The researchers based their findings on examination of 25,000 pages of relevant Securities and Exchange Commission filings between 1990 and 2014 that covered 1,044 GP investments in 592 leveraged buyout transactions, whose total enterprise values, including add-on acquisitions, amounted to $1.1 trillion.

According to the paper, the monitoring and transaction fees were not related to business cycles or credit cycles or to company characteristics.

In July, it said, 13 state and city treasurers asked the SEC to require private equity firms to reveal all of the fees they charge investors.

In October, the agency said it would “continue taking action against advisors that do not adequately disclose their fees and expenses” following a settlement by Blackstone for $39 million over accelerated monitoring fee issues.

The paper said that when these fees became news and were subject to SEC investigations, firms charging the least raised significantly more capital than they did before the financial crisis.

“People speculated over the summer that these fees could be a tax evasion scheme,” Phalippou said.

“But we are skeptical of this explanation because we found that half of the companies pay no corporate taxes, even before these fees are charged and the fees are not sensitive to the earnings before tax of a company.’

During the 2008 financial crisis, providers of capital complained about these fees, prompting many general partners to announce 100% refunds of these fees going forward, according to the paper.

The researchers said they wondered whether the fees appeared just before onset of the crisis and disappeared right after.

They said that at best 85% of these fees were rebated on average across GPs in the 2011 to 2014 period, and even when a refund of 100% was mentioned, the effective refund could be less because restrictions and other complications in the calculations could effectively reduce the rebated amount.

Management service agreements contained more than just transaction fee and monitoring fee payment schedules, they said. These agreements waived several GP fiduciary duties, allowing GPs to claim a wide-ranging and somewhat discretionary set of expenses. The researchers wrote that although accelerated monitoring fees had attracted the most regulatory and media attention, their findings showed that they were basically charged only by companies going public and at the time of the initial public offering.  

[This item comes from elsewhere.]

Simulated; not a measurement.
{"formula": "Zr6Rh5Au", "space_group": "Immm", "property": "optical response and colour of a metal", "method": {"name": "r²SCAN", "program": "dft", "known_error": "In our tests on 21 metals, its reflectance near 633 nm missed the measured one by 4 percentage points in the median, but by 19 to 28 in copper, TiN and AuAl₂, and in an earlier test by 38 in VN."}, "notes": ["The spectrum is that of independent particles, without local fields or spin–orbit coupling. The free electrons' damping isn't calculated, but taken as 0.1 eV. The transitions between bands are smeared by 0.1 eV, and their lifetimes, which would smooth peaks and dips, are left out.", "A reflectance is a flat surface's at normal incidence, and the colour is that of its mirror reflection in daylight. They and ε are means over polarisations. The film is free-standing and has that mean ε, and the sunlight is AM1.5G. The sphere is far smaller than the wavelength, and a value for a range is a mean over photon energy. The dip is the lowest clear local minimum from 390 to 750 nm, and its place is only rough.", "The lowest plasmon is taken as the first energy at which ε₁ rises through zero with an ε₂ under 2, or under 5 if that zero is sharp. The strongest peak of energy loss can lie far higher. Over 8 eV ε₁ often grazes zero, so the plasmon can be many eV wide, and another zero could have counted. Its energy hasn't been tested against measurement."], "structure": {"cell": {"a": 4.61, "b": 6.728, "c": 14.023}, "sites": [["Zr", "4g", 0, 0.2444, 0], ["Zr", "8l", 0, 0.2506, 0.3314], ["Rh", "2b", 0, 0.5, 0.5], ["Rh", "4i", 0, 0, 0.161], ["Rh", "4j", 0.5, 0, 0.3215], ["Au", "2c", 0.5, 0.5, 0]], "relaxed_in": "r²SCAN", "starting_structure": "a calculated one from the Alexandria database"}, "values": {"unscreened_plasma_energy_of_free_electrons_eV": 4.74, "least_unscreened_plasma_energy_over_polarisations_eV": 4.16, "polarisation_of_plasmon_and_onset": "along b", "lowest_plasmon_eV": 11.71, "interband_onset_eV": null, "reflectance_percent": {"450 nm": 35, "550 nm": 40, "633 nm": 58, "650 nm": 61}, "permittivity_at_633_nm": {"ε1": -6.0, "ε2": 9.4}, "dip_in_reflectance": {"wavelength_nm": 490, "reflectance_percent": 33}, "interband_ε2": {"0.5 eV": 125, "0.75 eV": 50, "1 eV": 31, "1.25 eV": 23, "1.5 eV": 16, "2 eV": 8.8, "3 eV": 11, "5 eV": 11}, "plasmonic_quality_−ε1/ε2_at_633_nm": 0.64, "colour_CIELAB": {"L*": 71, "a*": 13, "b*": 10, "C*": 16}, "sunlight_absorbed_by_an_opaque_piece_percent": 37, "daylight_through_a_10_nm_film_percent": 46, "width_of_hyperbolic_range_eV": 0.0, "absorption_of_a_small_sphere_in_water_um2_per_um3": {"400 to 700 nm": 20, "700 to 1350 nm": 4.8}, "mean_interband_ε2_from_800_to_2500_nm": 41}, "ground_state": {"method": "r²SCAN", "program": "dft", "energy_above_hull_meV_per_atom": 101, "magnetic_order": "none"}, "notes_on_the_results": {"notes": ["The free electrons' plasma energy is 4.74 eV (4.3 along a, 5.6 along b and 4.2 along c). The plasmon is given for light polarised along b, where the crystal conducts best. That polarisation's ε₁ first rises through zero at 2.25 eV, but with an ε₂ of 7.7 that is too damped to count as a plasmon. The lowest zero that is sharp, or has little loss, is the plasmon at 11.71 eV.", "Up to 8 eV, the mean ε₂ of the transitions between bands has a local peak of 19 at 4.0 eV. For light polarised along b, the ε₂ of the transitions between bands is already over 1 at 0.3 eV, the lowest energy that is looked at, so no onset is given. A clear window, in which it stays under 1 just above the plasmon, is looked for only where the plasmon lies under 5 eV.", "At 633 nm, depending on the polarisation, it reflects 58% along a, 55% along b and 61% along c, a contrast of 6 points.", "Between 0.5 and 5 eV, a small sphere of it in water absorbs with its most prominent peak at 2.18 eV, where its cross-section for each volume is 28 μm² per μm³ and ε is −2.6 + 7.8i for the polarisation that absorbs most. By 5 eV that cross-section has risen further, to 47. The sphere's plasmon needs ε₁ near −3.5 and a small ε₂.", "From 4.10 eV to 4.24 eV, ε₁ is negative for one polarisation and positive for another, and that is the widest of several such stretches. But to count as hyperbolic it has to be larger in size than ε₂ in both, and no such range is 0.05 eV wide. Within that stretch it comes nearest at 4.14 eV, where ε is −0.83 + 19i along a, 0.84 + 18i along b and −0.99 + 18i along c."]}, "run_times": {"this_property": ["r²SCAN single point with independent-particle optics (12 atoms, 320 k-points, 160-point k-mesh for the optics, 210 bands, k·p interpolation between the k-points): 5.5 min on 4 vCPUs (Intel Xeon)."]}}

“If monitoring fees are accepted practice, then it is difficult to see why a fee charged at the time of the IPO which covers the monitoring of the general partner would not be accepted.”

Phalippou said the findings suggested the SEC may need to review its current approach.

He said the practices were either legal or not, and if deemed illegal, the SEC should hit big offenders with large fines.

According to the paper, however, “the magnitudes of the SEC fines so far are not commensurate with the amount of fees we document here and that GPs that have been fined are not those charging the most.

“Also, expenses charged by GPs to portfolio companies may present the largest potential for conflicts of interest. We do not have data to analyze expenses or potential kick-back arrangements but it would be a natural follow-up study.”

The researchers invited comments on this paper.